Nvidia shares rose in early trading after the company confirmed it had secured a U.S. government license allowing the conditional export of a limited number of its H200 artificial intelligence chips to China. The stock's advance reflected investor relief that Nvidia has regained at least partial access to a critical market, even as the approval stops short of a full reopening of Chinese sales.
The license permits Nvidia to ship a capped volume of the less-advanced H200 chips, subject to U.S. inspection requirements and a 25% duty. Nvidia cautioned that it has not yet generated any revenue from these potential exports and remains uncertain whether Chinese authorities will ultimately permit the imports. The company excluded China data-center sales from its first-quarter forecast, signaling management's cautious stance.
Analysts interpret the move as a tactical response to China's growing domestic AI capabilities, including those developed by Huawei, rather than a softening of policy.
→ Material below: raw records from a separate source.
crystal  space group  system  functional  remark  result
Si2NCl5  P21/c  -  ML-r2SCAN+rVV10  -  shear modulus G 6 GPa
Ag2CuAsS4  I-42m  temperature: 300  ML-r2SCAN  -  κL (avg., isotopically pure, 300 K, r2SCAN-BTE) 0.6 W/(m K)
Ge2As2S7  Fdd2  -  ML-r2SCAN  -  r2SCAN high-frequency relative permittivity 4.6
ordered Na0.5Li0.5FeP2O7  P21/m, monoclinic  -  ML-r2SCAN+U and HSE06  -  electronic dielectric constant 2.9
Ta2Y2Se9  Amm2, orthorhombic  -  ML-HSE06  -  predicted band gap Eg 0.0 eV
interface of Ge0.28125Si0.71875 with Ge0.25Si0.75, pseudomorphic on Si0.5Ge0.5(001)  -  -  ML-HSE06 with spin–orbit coupling  this method failed a lab check  conduction band offset (Si0.75Ge0.25 relative to Si0.71875Ge0.28125) 0.0 eV
V14YTe14C8 (10-12)  P-3m1, trigonal  -  ML-BEEF-vdW, on RPBE's structures  -  H adsorption energy (BEEF-vdW) -0.3 eV
a-Si0.61Ba0.21La0.18O1.39N0.21  -  -  ML-r2SCAN+rVV10  a learned potential made the glass  dens. 4.1 g cm⁻³
In0.3125Al0.3125Ga0.375As0.3125Sb0.6875/In0.125Al0.875As0.9375Sb0.0625 on InP(001)  -  -  ML-HSE06 with spin–orbit coupling  this method failed a lab check  conduction band offset (In0.125Al0.875As0.9375Sb0.0625 relative to In0.3125Al0.3125Ga0.375As0.3125Sb0.6875) 0.0 eV
Ti4C3N (213)  I4/mmm, tetragonal  -  ML-RPBE  -  *CO adsorption energy ΔE from RPBE -0.8 eV
Sn2Ca (11-22)  P6/mmm, hexagonal  -  ML-r2SCAN  -  work function Φ 3.8 eV
tetragonal BaTiO3 (100) grown on LiZnP (110)  -  -  ML-r2SCAN+rVV10 with HSE06 band edges  -  valence band offset (BaTiO3 relative to LiZnP) -2.9 eV
In15Ge16O48B  P3, trigonal  -  ML-r2SCAN  -  shear modulus G 46 GPa
interface of MgTe0.375S0.625 with ZnSe0.875S0.125, pseudomorphic on InP(110)  -  -  ML-HSE06 with spin–orbit coupling  this method failed a lab check  valence band offset (MgS0.625Te0.375 relative to ZnS0.125Se0.875) -0.1 eV
a-ZrO2–crystalline W3HfN4 interface  -  -  ML-r2SCAN  a learned potential made the glass; this method failed a lab check  EWF 4.3 eV
BiNa3O3  I-43m, cubic  -  ML-r2SCAN  -  predicted band gap Eg 3.4 eV
a-SiO2–Zr3Ta interface  -  -  ML-r2SCAN  a learned potential made the glass; this method failed a lab check  EWF 3.7 eV
Ba2Cu2IrSeF2  P4/nmm  -  ML-r2SCAN  without LO-TO splitting  ω_max(Γ) 285 cm-1
La2WO7  P21/c, monoclinic  V_O  ML-HSE06  further charges may be stable  (1+/0) thermodynamic transition level above the valence band edge 2.6 eV
amorphous Zn45Sn38Ni17 oxide  -  -  ML-r2SCAN  a learned potential made the glass  static relative permittivity εr 14
GaRhMg2Ba (210)  P4/mmm, tetragonal  -  ML-r2SCAN  -  work function Φ 3.0 eV
delta-AlLiO2  -  -  ML-r2SCAN  without LO-TO splitting  ω_max(Γ) 663 cm-1
Pr2OS2 (10-2)  P21/c, monoclinic  -  an ML model of the study of adsorption in HSE06+D4 (starting from r2SCAN's structures)  -  HSE06-D4 adsorption energy of CO -0.5 eV
a-Al0.9La0.1O1.17N0.22  -  -  ML-r2SCAN  a learned potential made the glass  static relative permittivity εr 11
Ca2GeO4  Pna21  neutral O vacancy, O-rich  ML-r2SCAN  -  ΔEf 4.1 eV
amorphous Ta44Nb35Ba21 oxide  -  -  ML-r2SCAN+rVV10  a learned potential made the glass  ΔEf -3.1 eV per atom
amorphous Zn28Si28W27Ga17 oxide  -  -  ML-r2SCAN with HSE06's shift  a learned potential made the glass; this method failed a lab check  predicted Tauc optical gap 4.4 eV
2L-ScGaS3  -  -  ML-r2SCAN+rVV10  this method failed a lab check  work of separation 0.25 J m⁻²
In0.6875Al0.125Ga0.1875As/Hg0.3125Mg0.6875S on InP(001)  -  -  ML-HSE06 with spin–orbit coupling  this method failed a lab check  valence band offset (In0.6875Al0.125Ga0.1875As relative to Hg0.3125Mg0.6875S) 1.4 eV
2L-PbBi2Se4  -  -  ML-r2SCAN+rVV10  this method failed a lab check  work of separation 0.29 J m⁻²
ZnSe0.6875Te0.3125/Hg0.0625Zn0.9375S0.125Te0.875 on InP(001)  -  -  ML-HSE06 with spin–orbit coupling  this method failed a lab check  conduction band offset (Hg0.0625Zn0.9375S0.125Te0.875 relative to ZnSe0.6875Te0.3125) 0.4 eV
spinel-type MgAl2O4 (001) with an Os (0001) overlayer  -  -  ML-r2SCAN+rVV10  this method failed a lab check  work of separation 0.9 J m⁻²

Neural-network predictions for known or invented materials (not simulated directly):

We ran ML-DFT-r2SCAN on the SnTl–a-SiO2 interface (remark: a learned potential made the glass; this method failed a lab check) and found that its effective gate work function φ_m,eff is 3.85 eV.

When the crystalline Ti3MoN4–a-HfO2 interface, with 4.5 O/nm² at the interface is calculated with ML-DFT-r2SCAN (remark: a learned potential made the glass; this method failed a lab check), the effective gate work function φ_m,eff is 5.13 eV.

When crystalline V3TiN4 on amorphous HfO2 with 7 O/nm² between them is calculated with ML-DFT-r2SCAN (remark: a learned potential made the glass; this method failed a lab check), the effective gate work function φ_m,eff is 5.44 eV.

When Zr3Ga on amorphous HfO2 with 4.5 O/nm² between them is calculated with ML-DFT-r2SCAN (remark: a learned potential made the glass; this method failed a lab check), the effective gate work function φ_m,eff is 3.60 eV.

When the crystalline Ti3ZrC4–a-ZrO2 interface is calculated with ML-DFT-r2SCAN (remark: a learned potential made the glass; this method failed a lab check), the effective gate work function φ_m,eff is 4.57 eV.

We ran ML-DFT-r2SCAN on the Sc3Sn–a-Al2O3 interface (remark: a learned potential made the glass; this method failed a lab check) and found that its effective gate work function φ_m,eff is 3.44 eV.

We ran ML-DFT-r2SCAN on crystalline SrAlN2 on amorphous Al2O3 (remark: a learned potential made the glass; this method failed a lab check) and found that its effective gate work function φ_m,eff is 3.58 eV.

We ran ML-DFT-r2SCAN on crystalline Mo3TiC4 on amorphous HfO2 with 4.5 O/nm² between them (remark: a learned potential made the glass; this method failed a lab check) and found that its effective gate work function φ_m,eff is 4.20 eV.

When the crystalline W3V–a-HfO2 interface is calculated with ML-DFT-r2SCAN (remark: a learned potential made the glass; this method failed a lab check), the effective gate work function φ_m,eff is 3.93 eV.

When the crystalline Zr3Tl–a-SiO2 interface is calculated with ML-DFT-r2SCAN (remark: a learned potential made the glass; this method failed a lab check), the effective gate work function φ_m,eff is 3.77 eV.

When the ZrLa–a-Al2O3 interface is calculated with ML-DFT-r2SCAN (remark: a learned potential made the glass; this method failed a lab check), the effective gate work function φ_m,eff is 3.43 eV.

When Zr3Ti on amorphous SiO2 is calculated with ML-DFT-r2SCAN (remark: a learned potential made the glass; this method failed a lab check), the effective gate work function φ_m,eff is 3.66 eV.

We ran ML-DFT-r2SCAN on the Pt3Y–a-HfO2 interface (remark: a learned potential made the glass; this method failed a lab check) and found that its effective gate work function φ_m,eff is 4.35 eV.

When Fe3Bi on amorphous ZrO2 is calculated with ML-DFT-r2SCAN (remark: a learned potential made the glass; this method failed a lab check), the effective gate work function φ_m,eff is 4.39 eV.

We ran ML-DFT-r2SCAN on largely disordered Pb3Ta on amorphous Al2O3 (remark: a learned potential made the glass; this method failed a lab check) and found that its effective gate work function φ_m,eff is 4.07 eV.

We ran ML-DFT-r2SCAN on the Ru3Co–a-HfO2 interface, with 2 O/nm² at the interface (remark: a learned potential made the glass; this method failed a lab check) and found that its effective gate work function φ_m,eff is 4.66 eV.

When the crystalline Zr3AlN4–a-Al2O3 interface is calculated with ML-DFT-r2SCAN (remark: a learned potential made the glass; this method failed a lab check), the effective gate work function φ_m,eff is 3.95 eV.

We ran ML-DFT-r2SCAN on Mo3Cr on amorphous HfO2 (remark: a learned potential made the glass; this method failed a lab check) and found that its effective gate work function φ_m,eff is 3.83 eV.

When the Co3Zr–a-HfO2 interface, with 7 O/nm² at the interface is calculated with ML-DFT-r2SCAN (remark: a learned potential made the glass; this method failed a lab check), the effective gate work function φ_m,eff is 4.26 eV.

When Ir3Nb on amorphous SiO2 is calculated with ML-DFT-r2SCAN (remark: a learned potential made the glass; this method failed a lab check), the effective gate work function φ_m,eff is 4.53 eV.

When the BiTi–a-SiO2 interface is calculated with ML-DFT-r2SCAN (remark: a learned potential made the glass; this method failed a lab check), the effective gate work function φ_m,eff is 4.24 eV.

We ran ML-DFT-r2SCAN on the Pb3Sc–a-HfO2 interface (remark: a learned potential made the glass; this method failed a lab check) and found that its effective gate work function φ_m,eff is 3.56 eV.

We ran ML-DFT-r2SCAN on Ta3Sc on amorphous ZrO2 (remark: a learned potential made the glass; this method failed a lab check) and found that its effective gate work function φ_m,eff is 3.70 eV.

We ran ML-DFT-r2SCAN on the crystalline W3YN4–a-HfO2 interface, with 4.5 O/nm² at the interface (remark: a learned potential made the glass; this method failed a lab check) and found that its effective gate work function φ_m,eff is 4.26 eV.

We ran ML-DFT-r2SCAN on the crystalline CdRh–a-HfO2 interface, with 4.5 O/nm² at the interface (remark: a learned potential made the glass; this method failed a lab check) and found that its effective gate work function φ_m,eff is 5.42 eV.

We ran ML-DFT-r2SCAN on the crystalline W3Re–a-Al2O3 interface, with 2 O/nm² at the interface (remark: a learned potential made the glass; this method failed a lab check) and found that its effective gate work function φ_m,eff is 4.52 eV.

When the crystalline MoTa–a-HfSiO4 interface is calculated with ML-DFT-r2SCAN (remark: a learned potential made the glass; this method failed a lab check), the effective gate work function φ_m,eff is 4.23 eV.

We ran ML-DFT-r2SCAN on crystalline Zr3MoC4 on amorphous Al2O3 (remark: a learned potential made the glass; this method failed a lab check) and found that its effective gate work function φ_m,eff is 3.91 eV.

We ran ML-DFT-r2SCAN on the TlZn–a-Al2O3 interface (remark: a learned potential made the glass; this method failed a lab check) and found that its effective gate work function φ_m,eff is 3.75 eV.

We ran ML-DFT-r2SCAN on the Ag3Ru–a-SiO2 interface (remark: a learned potential made the glass; this method failed a lab check) and found that its effective gate work function φ_m,eff is 4.02 eV.

We ran ML-DFT-r2SCAN on the crystalline IrZn–a-HfO2 interface (remark: a learned potential made the glass; this method failed a lab check) and found that its effective gate work function φ_m,eff is 4.61 eV.

When the CdZn–a-SiO2 interface is calculated with ML-DFT-r2SCAN (remark: a learned potential made the glass; this method failed a lab check), the effective gate work function φ_m,eff is 3.91 eV.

U.S. officials reportedly reviewed the rapid progress of homegrown Chinese chips before granting the license. Allowing controlled H200 exports may be aimed at slowing China's push toward full semiconductor self-reliance while keeping Chinese AI workloads tied, even partially, to Nvidia's dominant CUDA software platform.
Despite the approval, China's response has been cautious. Reports indicate that some major Chinese technology firms have been advised to avoid purchasing H200 chips unless absolutely necessary. This hesitancy reflects uncertainty around future sanctions, supply continuity, and political risk.
Separately, Nvidia's strong quarterly earnings, reporting record revenue of $68.1 billion (up 73% year-over-year), have fueled a rally in its supply chain partners. Samsung Electronics and SK Hynix both surged over 7% to record highs following the earnings report. Samsung is reportedly close to becoming the exclusive supplier of HBM4 memory chips for Nvidia's next-generation Vera Rubin processors, while SK Hynix announced a new partnership with SanDisk to develop flash memory storage built for AI workloads.